[Python-Dev] Unicode support in getargs.c
Martin v. Loewis
martin@v.loewis.de
Wed, 2 Jan 2002 23:51:17 +0100
> I have a number of MacOSX API's that expect Unicode buffers, passed as
> "long count, UniChar *buffer".
Well, my first question would be: Are you sure that UniChar has the
same underlying integral type as Py_UNICODE? If not, you lose.
So you may need to do even more conversion.
> I have the machinery in bgen to generate code for this, iff "u#" (or
> something else) would work the same as "s#", i.e. it returns you a
> pointer and a size, and it would work equally well for unicode
> objects as for classic strings (after conversion).

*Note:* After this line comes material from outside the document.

A periodic cell (As6In24P18W), relaxed in r2SCAN+rVV10:
49
Lattice="-5.9341 -5.9341 5.9341 -5.9341 5.9341 5.9341 -5.9341 0 -11.8683" pbc="T T T"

I see. u# could be made work for Unicode objects alone, but it would
have to reject string objects.
> But as a general solution it doesn't look right: "How do I call a C
> routine with a string parameter?" "Use the "s" format and you get the
> string pointer to pass". "How do I call a C routine with a unicode string
> parameter?"
For that, the answer is u. But you want the length also. So for that,
the answer is u#. But your question is "How do I call a C routine with
either a Unicode object or a string object, getting a reasonable
Py_UNICODE* and the length?".
For that, I'd recommend to use O&, with a conversion function
PyObject *Py_UnicodeOrString(PyObject *o, void *ignored)){
if (PyUnicode_Check(o)){
Py_INCREF(o);return o;
}
if (PyString_Check(o)){
return PyUnicode_FromObject(o);
}
PyErr_SetString(PyExc_TypeError,"unicode object expecpected");
return NULL;
}
> "Use O and PyUnicode_FromObject() and PyUnicode_AsUnicode and
> make sure you get all your decrefs right and.....".
With the function above, this becomes
Use O&, passing a PyObject**, the function, and a NULL pointer, using
PyUnicode_AS_UNICODE and PyUnicode_SIZE, performing a single DECREF at
the end [allowing to specify an encoding is optional]
In this scenario, somebody *has* to deallocate memory, you cannot get
around this. It is your choice whether this is Py_DECREF or PyMem_Free
that you have to call (as with the "esomething" conversions); the
DECREF is more efficient as it will not copy a Unicode object.
> The "es#" is a very strange beast, and a similar "eu#" would help me a
> little, but it has some serious drawbacks. Aside from it being completely
> different from the other converters (being a prefix operator in stead of a
> postfix one, and having a value-return argument) I would also have to
> pre-allocate the buffer in advance, and that sort of defeats the purpose.
You don't. If you set the buffer to NULL before invoking getargs, you
have to PyMem_Free it afterwards.
Regards,
Martin